Posted by: Carrie | July 28, 2009 at 07:18 PM
Today I lit a candle and drew a card from an Angel Card in honor of Jenn....
Here is what it said:
SURRENDER AND RELEASE:
Let Go and allow God and the angels to help you. Everyting that you release will either be replaced by something better or will be returned to you healed. When you hold on tightly to a part of your life that's not working, it has no room to heal. Whether you're unhappy with your love life, finances, career, home, or health, this card aks you to let go. If you hang onto these aspects of your life because of fears such as "What if I can't find something or someone better?" then the situation will only worsen. However, if you are willing to open your hands and allow the situation to be freed, one of 2 situations will occur: Either it will be washed away from you and replaced by a better situation, or the situation will heal in a miraculous way. By drawing this card, the angels ask that you try not to control the outcome of your troubling situation, Let Go and let Go help you."
Thank you, angel Jenn,...I am listening...you are loved and celebrated daily....keep it real up there....
Posted by: lesley majzlin | July 28, 2009 at 11:38 PM
There is a song from the musical "Wicked" that always makes me think of Jenn. Here goes...

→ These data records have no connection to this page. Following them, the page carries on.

Calculated properties

crystal & space group & system & theory & remark & result \\
\hline
V$_{5}$ZrC$_{6}$ & P4/mmm, #123 & at the lattice parameters of ZrTi$_{5}$C$_{6}$ & PBEsol & - & average nearest-neighbor distance 2.082 Å; ⟨d$_{NN}$⟩ (V site, 6-fold coordination) 2.172 Å \\
Pt3Au5 & R-3m & - & r2SCAN & doubtful: two programs disagree under PBEsol & average nearest-neighbor distance 2.838 Å; c lattice constant 14.28 Å \\
alpha-PbO2-type GeO$_{2}$ & - & +5.4% shear, axes [001] and [010] & HSE06 & - & average nearest-neighbor distance 1.851 Å; smallest first-neighbour distance of germanium 1.837 Å; longest Ge bond length in the first coordination shell 1.980 Å \\
TaZrC & P3m1 & on the lattice of HfZrC & r2SCAN & - & average nearest-neighbor distance 2.277 Å; ⟨d$_{NN}$⟩ (Ta site, 3-fold coordination) 2.229 Å \\
NaYSeTe & I212121 & +1.6% biaxial strain in the (001) plane, other dimensions held & r2SCAN & - & average nearest-neighbor distance 2.857 Å; smallest first-neighbour distance of tellurium 2.980 Å; longest Te bond length in the first coordination shell 3.198 Å \\
VPb2I6 & C2/m & on the lattice of VSn2I6 & r2SCAN+rVV10 & - & average nearest-neighbor distance 3.018 Å; ⟨d$_{NN}$⟩ (Pb site, 6-fold coordination) 3.196 Å \\
Zn$_{2}$AuBa & R$\bar{3}$m, #166 & at the lattice parameters of BaPdZn$_{2}$ & r2SCAN & - & average nearest-neighbor distance 2.783 Å; ⟨d$_{NN}$⟩ (Au site, 6-fold coordination) 2.598 Å \\
L12 Pd$_{3}$Fe & - & (110) plane strained biaxially by +4.5%, remaining dimensions unchanged & r2SCAN & - & average nearest-neighbor distance 2.730 Å; smallest first-neighbour distance of palladium 2.730 Å; longest Pd bond length in the first coordination shell 2.852 Å \\
Ni$_{2}$TaAs$_{2}$ & P$\bar{3}$m1, #164 & at the lattice parameters of HfNi$_{2}$As$_{2}$ & r2SCAN & - & average nearest-neighbor distance 2.378 Å; ⟨d$_{NN}$⟩ (Ta site, 12-fold coordination) 2.830 Å \\
Ca$_{2}$SbBr & R$\bar{3}$m, #166 & at the lattice parameters of Sr$_{2}$SbBr & r2SCAN & - & average nearest-neighbor distance 3.263 Å; ⟨d$_{NN}$⟩ (Ca site, 6-fold coordination) 3.348 Å \\
Mo$_{4}$NbZr & P$\bar{3}$m1, #164 & at the lattice parameters of WNbMo$_{4}$ & r2SCAN & - & average nearest-neighbor distance 2.724 Å; ⟨d$_{NN}$⟩ (Zr site, 8-fold coordination) 2.761 Å \\
WMoAl2 & Pm & on the lattice of WMoNi2 & r2SCAN & - & average nearest-neighbor distance 2.527 Å; ⟨d$_{NN}$⟩ (Al site, 11-fold coordination) 2.625 Å \\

VGeSi (P3212) was studied in r2SCAN, where its abs(CQ) for Ge equals 27.1 MHz, its highest Ge NQR frequency equals 4.47 MHz, its electric field gradient Vzz at Si equals -2.39 ×10²¹ V/m² and its EFG asymmetry parameter η at the Si site equals 0.67.
Within r2SCAN, Al4NiMnY2 (Amm2) is found to have an abs(CQ) for Ni of 14.8 MHz and a highest Ni NQR frequency of 7.45 MHz.
Within r2SCAN, Rh9Y3Si2Sb3 (P-62m) is found to have an abs(CQ) for Sb of 31.8 MHz and a highest Sb NQR frequency of 9.39 MHz.
Within r2SCAN, In3Pd2Ca2 (C2/m) is found to have an abs(CQ) for Pd of 127 MHz and a highest Pd NQR frequency of 37.6 MHz.
Mn2CuAc3O9 (P-3m1) was studied in r²SCAN+U, where its abs(CQ) for Mn equals 0.655 MHz and its highest Mn NQR frequency equals 0.197 MHz.
Ga2MoNb2 (P4/mbm) was studied in r2SCAN, where its abs(CQ) for Mo equals 1.66 MHz, its highest Mo NQR frequency equals 0.497 MHz, its electric field gradient Vzz at Ga equals -2.92 ×10²¹ V/m², its EFG asymmetry parameter η at the Ga site equals 0.09, its abs(CQ) for Ga equals 12.1 MHz and its highest Ga NQR frequency equals 6.04 MHz.
Within r²SCAN+rVV10, MgN2I2 (C2/m) is found to have an abs(CQ) for N of 5.68 MHz, a highest N NQR frequency of 4.26 MHz, an electric field gradient Vzz at I of -4.39 ×10²¹ V/m², an EFG asymmetry parameter η at the I site of 0.04, an abs(CQ) for I of 73.0 MHz and a highest I NQR frequency of 21.9 MHz.
Within r²SCAN+rVV10, TaSbSe4 (C2/m) is found to have an abs(CQ) for Sb of 71.7 MHz and a highest Sb NQR frequency of 21.4 MHz.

DFT results

ScInS2 (space group R-3m) by r2SCAN => volume 23 Å^3/atom
IrSbAs (space group P21/c) by HSE06 => calculated bandgap 1.3 eV [experiment: IrSbAs (phase not stated): band gap = 0.4 eV (ceramic, thermal gap, approximate, from data up to 800 K, resistivity vs temperature)]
First-principles data

Task: estimate the r2SCAN+rVV10 result for MnPtTe2S (space group P-3m1, #164).
Answer: calculated density 7.60 g cm⁻³, E_hull (compound itself excluded from the hull) 38 meV atom⁻¹, atomisation energy per atom 4.19 eV per atom and density of states at the Fermi energy 0.23 per eV per atom

Task: estimate the PBE result for CsCoF4 (space group P4/mmm, #123).
Answer: calculated density 4.28 g cm⁻³, E_hull (compound itself excluded from the hull) 23 meV atom⁻¹ and atomisation energy per atom 3.91 eV per atom

Task: estimate the r2SCAN result for NaUAsO6 (space group P312, #149).
Answer: calculated density 5.91 g cm⁻³, E_hull (compound itself excluded from the hull) 210 meV atom⁻¹ and atomisation energy per atom 5.14 eV per atom

In the lab, MoTe2 (P63/mmc) shows a density of 7.7 g/cm³ (hexagonal, 298 K).
Q: What does r2SCAN+D4 give for hexagonal molybdenum ditelluride?
A: The calculated density is 7.51 g cm⁻³ and the E_hull (compound itself excluded from the hull) is -80 meV atom⁻¹.

Q: What does r2SCAN give for LiCd2 (space group I4/mmm, #139)?
A: The calculated density is 6.78 g cm⁻³, the E_hull (compound itself excluded from the hull) is 13 meV atom⁻¹ and the density of states at the Fermi energy is 0.27 per eV per atom.

Q: What does r2SCAN give for FeP2O7 (space group P2_1, #4)?
A: The calculated density is 3.11 g cm⁻³ and the atomisation energy per atom is 5.13 eV per atom.

Task: estimate the r2SCAN+U result for rubidium tetrafluoroferrate(III) (space group Pbcn, #60).
Answer: calculated density 3.91 g cm⁻³

Q: What does r2SCAN give for AgV3S6 (space group P-1, #2)?
A: The calculated density is 3.82 g cm⁻³, the E_hull (compound itself excluded from the hull) is 17 meV atom⁻¹, the atomisation energy per atom is 4.40 eV per atom and the density of states at the Fermi energy is 0.08 per eV per atom.

Q: What does r2SCAN+rVV10 give for InSn2I4Cl (space group Fmm2, #42)?
A: The calculated density is 5.23 g cm⁻³, the E_hull (compound itself excluded from the hull) is 39 meV atom⁻¹ and the atomisation energy per atom is 2.71 eV per atom.

Task: estimate the r2SCAN result for Y2CoGe2 (space group C2/m).
Answer: calculated density 6.40 g cm⁻³, E_hull (compound itself excluded from the hull) 16 meV atom⁻¹, atomisation energy per atom 4.92 eV per atom and density of states at the Fermi energy 0.54 per eV per atom

Q: What does PBE give for NpRu (space group Pm-3m, #221)?
A: The calculated density is 14.68 g cm⁻³, the E_hull (compound itself excluded from the hull) is 79 meV atom⁻¹, the atomisation energy per atom is 5.95 eV per atom and the density of states at the Fermi energy is 1.59 per eV per atom.

Q: What does r2SCAN give for Na3NiO3 (space group P-1, #2)?
A: The calculated density is 3.10 g cm⁻³ and the atomisation energy per atom is 3.72 eV per atom.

I've heard it said / That people come into our lives / For a reason / Bringing something we must learn / And we are led / To those who help us most to grow / If we let them / And we help them in return / Well, I don't know if I believe that's true / But I know I'm who I am today / Because I knew you.
It well may be / That we will never meet again / In this lifetime / So let me say before we part / So much of me / Is made of what I learned from you / You'll be with me / Like a hand print on my heart / And now whatever way our story ends / I know you have re-written mine / By being my friend.
I'm so thankful every day for Jenn and for everyone that she brought into my life.